Talk 1: AI/ML-infused digital IC design workflows on the hybrid cloud, IBM
Talk 2: Pushing the boundaries of material design with RLlib, Stanford/ETH
Talk 1: AI/ML-infused digital IC design workflows on the hybrid cloud
Abstract: As the complexity of modern hardware systems explodes, fast and effective design space explorations for better integrated circuit (IC) implementations is becoming more and more difficult to achieve due to higher demands of computational resources. Recent years have seen increasing use of decision intelligence in IC design flows to navigate the design solution space in a more systematic and intelligent manner.
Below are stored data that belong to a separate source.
Relaxed point defects in Rh4SbAs3 (Pm)

Each is one defect in a periodic cell, named by the atoms that it adds and removes. Nearby atoms may have rearranged, and its site needn't be the most stable one. Unless it was free, the lattice is the bulk crystal's, which may come from another functional.

One interstitial H atom (As6HRh8Sb2), relaxed in r2SCAN+rVV10 with the lattice free:
17
Lattice="5.7099 3.5997 -0.0555 -5.8689 3.8424 0.0377 -0.1409 3.7069 6.1783" pbc="T T T"
H -0.398 6.223 0.487
As 1.716 1.821 0.665
As 1.824 5.433 0.659
Rh -0.281 7.682 1.34
Rh -0.003 3.72 1.374
Rh -2.832 3.735 1.915
Rh 2.851 3.597 1.987
As 4.515 5.568 2.683
As -1.292 5.669 2.693
Sb 1.029 7.396 3.678
Sb 1.031 3.759 3.841
Rh 2.927 5.617 4.472
Rh -2.978 5.777 4.464
Rh -0.217 5.639 5.18
Rh -0.095 9.184 5.216
As 3.716 7.548 5.766
As -1.907 7.567 5.821

Relaxed surfaces of BaNiAs2 (Cmcm)

Miller indices refer to the conventional cell with roughly a = 4.4 Å, b = 16.9 Å, c = 4.5 Å. A slab's termination, or an adsorbate's site, needn't be the most stable one. Unless it was free, the lattice is the bulk crystal's, which may come from another functional.

A (111) slab (16 As, 8 Ba and 8 Ni atoms), relaxed in r2SCAN with the first 14 atoms held:
32
Lattice="6.4342 0 0 1.6757 8.5224 0 0 0 28.4308" pbc="T T F"
As 3.988 0.593 11.991
Ba 0.771 1.569 12.178
Ni 3.988 2.988 12.451
Ni 7.205 4.928 12.823
Ba 3.988 6.347 13.096
As 7.205 7.323 13.283
As 5.529 3.644 14.213
As 2.312 3.666 14.218
As 2.312 8.51 15.148
Ba 3.853 0.963 15.335
Ni 0.636 2.382 15.608
Ni 3.853 4.322 15.98
Ba 7.071 5.741 16.252
As 3.853 6.717 16.44
As 5.717 4.753 8.477
As 0.939 1.186 8.897
Ba 4.056 2.117 8.88
Ni 0.783 3.403 9.575
Ni 4.148 5.602 9.939
Ba 7.417 6.983 9.907
As 4.171 7.988 10.02
As 2.47 4.245 11.001
As 5.657 4.252 11.147
As 2.184 3.059 17.284
As 5.371 3.066 17.43
As 5.346 7.844 18.411
Ba 0.425 0.327 18.524
Ni 3.693 1.708 18.491
Ni 7.059 3.907 18.856
As 6.903 6.124 19.533
Ba 3.785 5.193 19.551
As 2.124 2.557 19.954

Relaxed crystal structures

LaHfN2 (R-3m), relaxed in r2SCAN:
{"group": "R-3m", "cell": {"a": 3.343, "c": 17.75}, "sites": [["La", "3a", 0, 0, 0], ["Hf", "3b", 0, 0, 0.5], ["N", "6c", 0, 0, 0.2332]]}

YHfN2 (R-3m), relaxed in r2SCAN:
{"group": "R-3m", "cell": {"a": 3.297, "c": 16.414}, "sites": [["Y", "3a", 0, 0, 0], ["Hf", "3b", 0, 0, 0.5], ["N", "6c", 0, 0, 0.2418]]}

Y2HfN3 (P-3m1), relaxed in r2SCAN:
{"group": "P-3m1", "cell": {"a": 3.346, "c": 8.304}, "sites": [["Hf", "1a", 0, 0, 0], ["Y", "2d", "1/3", "2/3", 0.6694], ["N", "2d", "1/3", "2/3", 0.1469], ["N", "1b", 0, 0, 0.5]]}

CaHf2N3 (P-3m1), relaxed in r2SCAN:
{"group": "P-3m1", "cell": {"a": 3.245, "c": 8.198}, "sites": [["Ca", "1a", 0, 0, 0], ["Hf", "2d", "1/3", "2/3", 0.6626], ["N", "2d", "1/3", "2/3", 0.1957], ["N", "1b", 0, 0, 0.5]]}

BaLaHf2N4 (P4/nmm), relaxed in r2SCAN:
{"group": "P4/nmm", "origin": 2, "cell": {"a": 4.031, "c": 16.912}, "sites": [["Ba", "2c", 0.25, 0.25, 0.9247], ["La", "2c", 0.25, 0.25, 0.4345], ["Hf", "2c", 0.25, 0.25, 0.2107], ["Hf", "2c", 0.25, 0.25, 0.699], ["N", "2c", 0.25, 0.25, 0.0932], ["N", "2c", 0.25, 0.25, 0.5786], ["N", "4f", 0.75, 0.25, 0.2557]]}

SrHf2N3 (P-3m1), relaxed in r2SCAN:
{"group": "P-3m1", "cell": {"a": 3.279, "c": 8.547}, "sites": [["Sr", "1a", 0, 0, 0], ["Hf", "2d", "1/3", "2/3", 0.6573], ["N", "2d", "1/3", "2/3", 0.2122], ["N", "1b", 0, 0, 0.5]]}

YHfN2 (I41/amd), relaxed in r2SCAN:
{"group": "I4_1/amd", "origin": 1, "cell": {"a": 4.696, "c": 9.363}, "sites": [["Y", "4a", 0, 0, 0], ["Hf", "4b", 0, 0, 0.5], ["N", "8e", 0, 0, 0.2599]]}

AcHfN2 (R-3m), relaxed in r2SCAN:
{"group": "R-3m", "cell": {"a": 3.394, "c": 18.296}, "sites": [["Ac", "3a", 0, 0, 0], ["Hf", "3b", 0, 0, 0.5], ["N", "6c", 0, 0, 0.2304]]}

CaYHf2N4 (R-3m), relaxed in r2SCAN:
{"group": "R-3m", "cell": {"a": 3.286, "c": 33.187}, "sites": [["Ca", "3a", 0, 0, 0], ["Y", "3b", 0, 0, 0.5], ["Hf", "6c", 0, 0, 0.2501], ["N", "6c", 0, 0, 0.1213], ["N", "6c", 0, 0, 0.3816]]}

Y3Hf2N5 (R-3m), relaxed in r2SCAN:
{"group": "R-3m", "cell": {"a": 3.326, "c": 41.327}, "sites": [["Y", "3a", 0, 0, 0], ["Y", "6c", 0, 0, 0.2008], ["Hf", "6c", 0, 0, 0.3992], ["N", "6c", 0, 0, 0.0955], ["N", "6c", 0, 0, 0.2971], ["N", "3b", 0, 0, 0.5]]}

YThHfN3 (P3m1), relaxed in r2SCAN:
{"group": "P3m1", "cell": {"a": 3.374, "c": 8.662}, "sites": [["Hf", "1a", 0, 0, 0], ["N", "1b", "1/3", "2/3", 0.1467], ["Y", "1c", "2/3", "1/3", 0.321], ["N", "1a", 0, 0, 0.4786], ["Th", "1b", "1/3", "2/3", 0.6673], ["N", "1c", "2/3", "1/3", 0.8725]]}

Y3Hf2N5 (C2/m), relaxed in r2SCAN:
{"group": "C2/m", "cell": {"a": 11.163, "b": 3.325, "c": 8.186, "beta": 119.71}, "sites": [["Y", "2a", 0, 0, 0], ["Y", "4i", 0.5995, 0, 0.3979], ["Hf", "4i", 0.8001, 0, 0.1984], ["N", "2c", 0, 0, 0.5], ["N", "4i", 0.7904, 0, 0.7085], ["N", "4i", 0.6145, 0, 0.9058]]}

Y3Hf2N5 (P63/mmc), relaxed in r2SCAN:
{"group": "P6_3/mmc", "cell": {"a": 3.337, "c": 27.78}, "sites": [["Y", "2a", 0, 0, 0], ["Y", "4f", "1/3", "2/3", 0.6019], ["Hf", "4f", "1/3", "2/3", 0.1995], ["N", "4f", "1/3", "2/3", 0.0522], ["N", "4e", 0, 0, 0.1587], ["N", "2d", "1/3", "2/3", 0.75]]}

Y3Hf2N5 (C2/m), relaxed in r2SCAN:
{"group": "C2/m", "cell": {"a": 11.157, "b": 3.326, "c": 16.361, "beta": 119.65}, "sites": [["Y", "2a", 0, 0, 0], ["Y", "4i", 0.7999, 0, 0.1026], ["Hf", "4i", 0.5991, 0, 0.2024], ["Y", "4i", 0.4009, 0, 0.3035], ["Hf", "4i", 0.2003, 0, 0.4015], ["Y", "2c", 0, 0, 0.5], ["N", "4i", 0.4072, 0, 0.0583], ["N", "4i", 0.1925, 0, 0.1572], ["N", "4i", 0.0126, 0, 0.2541], ["N", "4i", 0.7862, 0, 0.3499], ["N", "4i", 0.6143, 0, 0.4529]]}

To address these problems, we have been working on AI/ML-infused IC design orchestration in order 1) to enable the IC design environment on hybrid cloud platform so that we can easily scale up/down the workloads according to the computation demands; and 2) to produce higher quality of results (QoRs) in shorter total turnaround time (TAT). In this work, we will illustrate how we provide a scalable IC design workload execution that produces higher performance designs by utilizing AI/ML-driven automatic parameter tuning capability. We first demonstrate that we can build a cloud-based IC design environment including containerized digital design flow on Kubernetes clusters. Then, we extend the containerized design flow with the automatic parameter tuning capability using AI/ML techniques. Finally, we demonstrate that the automatic parameter tuning can be executed in a more scalable and distributable manner using the Ray platform. We will use the actual design environment setups, the code snippets, and results from the product IC designs as evidence that the proposed method can produce a higher quality of IC designs using the Ray-based automatic parameter tuning methodologies.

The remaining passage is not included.